Anonymous Anonymous said...

hey larry,

my name is byron, and ive been looking all over the web for an article/zine i think you may have written a while ago, critiquing p.c. codes of conduct and the like.. i think.
i once asked you about it at the anarchist bookfair in montreal maybe in 2003? but whatever. im still looking for it now. is there any way of getting my hands on it?

byron.

byron@riseup.net

5:20 PM  
Blogger Frank Partisan said...

I hope Graeme comments. He is very interested in this subject.

I think you have to always go back to the Paris Commune, because it was accomplished in the real world. It wasn't a "historical project" or a utopian fantasy. I found State and Revolution, to be a document, uniting the two views, more than not. It was primarily a polemic against social democrats.

Marie Trigona will be writing a book for AK, about workers control.

12:37 AM  
Blogger Graeme said...

Very good Larry.

Now, the question becomes: how do we take power? What are your thoughts on political parties?

6:32 AM  
Anonymous Anonymous said...

May I point to these sections of An Anarchist FAQ:

H.1.7 Haven't you read Lenin's "State and Revolution"?

and:

H.2.1 Do anarchists reject defending a revolution?

And I should also note, that as well as totally misrepresenting anarchist ideas on the state, Lenin was distorted Marx and Engels as well:

H.3.10 Has Marxism always supported the idea of workers' councils?

Iain
An Anarchist FAQ

7:31 AM  
Blogger Larry Gambone said...

Ren. You are right that S and R is mostly about the Social Democrats and how they wished to use the existing state to achieved what they claimed was socialism. I am looking forward to Maria's book.

Graeme, now you are suggesting another article! these subjects are too vast to discuss in a simple reply - to put it mildly. Wait, Graeme, I will respond in a few days.

Iain, there I go "reinventing the wheel". The one part of the FAQ I never got around to reading and forgot about! Thanks for reminding me.
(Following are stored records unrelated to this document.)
DFT results

Within r2SCAN+rVV10, As$_2$SO$_6$ [P2$_1$2$_1$2] is found to have a K$_0$ of 29 GPa.
PdGeS [Pca21] was studied in DFT (r2SCAN), where its K$_0$ equals 118 GPa.
Pd$_4$SnSb$_3$ [Imm2] was studied in DFT (r2SCAN), where its K$_0$ equals 117 GPa.
Li2TeCl6 [P-31m] was studied in r2SCAN+rVV10, where its K$_0$ equals 32 GPa.
Within DFT (r2SCAN), Ni3Cu4Zn [P4mm] is found to have a K$_0$ of 175 GPa.
Within DFT (r2SCAN), Rb$_2$Cr$_2$O$_7$ [C2/c] is found to have a K$_0$ of 20 GPa.
Sn$_2$Te$_2$Se [R-3m] was studied in r2SCAN+rVV10, where its K$_0$ equals 34 GPa.
Within r2SCAN+rVV10, orthorhombic Cu$_3$AsS$_4$ is found to have a K$_0$ of 86 GPa.
Sc$_4$GeTe$_4$ [C2/m] was studied in r2SCAN+U, where its K$_0$ equals 48 GPa.
L12 TiCo$_3$ was studied in DFT (r2SCAN), where its K$_0$ equals 201 GPa.
Within DFT (r2SCAN), Cu$_4$MnSe$_4$ [I-42m] is found to have a K$_0$ of 68 GPa.
Within DFT (r2SCAN), Hf$_2$Ir$_6$B [Fm-3m] is found to have a K$_0$ of 300 GPa.
CaTeO$_3$ [R-3] was studied in DFT (r2SCAN), where its K$_0$ equals 51 GPa.
Within DFT (r2SCAN), LuPt5 [Cmmm] is found to have a K$_0$ of 218 GPa.
Within DFT (r2SCAN), pyrite-type PdSb$_2$ is found to have a K$_0$ of 96 GPa.
Within DFT (r2SCAN), Pd$_4$Ag$_3$ [R-3m] is found to have a K$_0$ of 148 GPa.
Within r2SCAN+U, Ga4V2O9 [C2/c] is found to have a K$_0$ of 229 GPa.
Within DFT (r2SCAN), ScCrC$_2$ [Pmmn] is found to have a K$_0$ of 201 GPa.
Sr2Ag5Zn5 [Pmmm] was studied in DFT (r2SCAN), where its K$_0$ equals 68 GPa.
double perovskite Ca$_2$AlNbO$_6$ was studied in DFT (r2SCAN), where its K$_0$ equals 189 GPa.
BaCaFeN$_2$ [C2/m] was studied in DFT (r2SCAN), where its K$_0$ equals 57 GPa.
V(PO$_4$)F [C2/c] was studied in DFT (r2SCAN), where its K$_0$ equals 80 GPa.
FeB-type ZrGe was studied in DFT (r2SCAN), where its K$_0$ equals 132 GPa.
Ti2VW [Fm-3m] was studied in DFT (r2SCAN), where its K$_0$ equals 164 GPa.
Within DFT (r2SCAN), ZnSe$_2$ [P-42$_1$m] is found to have a K$_0$ of 19 GPa.
IrRu2ErB2 [Cmmm, No. 65] was studied in DFT (r2SCAN), where its K$_0$ equals 250 GPa.
Ag2CuMnO4 [P2/m] was studied in r2SCAN+U, where its K$_0$ equals 140 GPa.
Ti$_5$Sn$_2$ [C2/m] was studied in DFT (r2SCAN), where its K$_0$ equals 113 GPa.
Na$_2$UTeO$_7$ [Ama2] was studied in DFT (r2SCAN), where its K$_0$ equals 85 GPa.
CaAsP$_2$ [P-1] was studied in DFT (r2SCAN), where its K$_0$ equals 52 GPa.
Within DFT (r2SCAN), TiFeCo$_2$ [Fm-3m] is found to have a K$_0$ of 180 GPa.
Within DFT (r2SCAN), CaCd$_2$Sb$_2$ [P-3m1] is found to have a K$_0$ of 44 GPa.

rhombohedral As2 Sn1 Zn1 (R3m) by DFT-LDA => density of states within about 0.4 eV of the Fermi level 0.105 states/eV per atom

Simulation summary

We ran r²SCAN with spin–orbit coupling on Rb$_{2}$PbMgF$_{6}$ (Fm$\bar{3}$m) and found that its energy separation of the spin-split valence bands is 0.00 meV, its VB spin-splitting coefficient α is 0.00 eV Å, its conduction-band spin splitting is 0.00 meV and its conduction-band spin-splitting constant α is 0.00 eV Å.
We ran r²SCAN with spin–orbit coupling on MgAlO(AsO$_{4}$) (C2/c) and found that its energy separation of the spin-split valence bands is 0.00 meV, its VB spin-splitting coefficient α is 0.00 eV Å, its conduction-band spin splitting is 0.00 meV and its conduction-band spin-splitting constant α is 0.00 eV Å.
When RbBiO$_{3}$ (R$\bar{3}$) is calculated with r²SCAN with spin–orbit coupling, the energy separation of the spin-split valence bands is 0.00 meV, the VB spin-splitting coefficient α is 0.00 eV Å, the conduction-band spin splitting is 0.00 meV and the conduction-band spin-splitting constant α is 0.00 eV Å.
We ran r²SCAN with spin–orbit coupling on KYTe$_{2}$ (R$\bar{3}$m) and found that its energy separation of the spin-split valence bands is 0.00 meV, its VB spin-splitting coefficient α is 0.00 eV Å, its conduction-band spin splitting is 0.00 meV and its conduction-band spin-splitting constant α is 0.00 eV Å.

Before I respond to Graeme's request, I WILL check with the FAQ!

11:38 AM  
Blogger Mr. Beer N. Hockey said...

The reds I have worked side by side with taught me I am damn lucky not to be in the same part of the pasture as that part of the herd. Having a group do your thinking for you, ever, is treacherous.

12:06 PM  
Anonymous Anonymous said...

As someone mentioned, the Paris Commune is very important -- both in terms of what happened and the conclusions anarchists and Marxists drew from it. I discuss it here in some detail:

The Paris Commune, Marxism and Anarchism

Suffice to say, by 1921 Trotsky was dismissing the Communards as being petit-bourgeois federalists who knew nothing, a change from Lenin's State and Revolution four years before!

And I should also note that much of the Commune's actual ideas were obviously inspired by Proudhon, an awkward fact Marx (and Lenin!) did not bother to mention! I'm hoping, if there is space, to have an appendix on the Paris Commune in the Proudhon Reader I'm doing for AK Press!

Iain
An Anarchist FAQ

1:01 AM  
Anonymous Paul said...

An enjoyable and well written article. Kodos!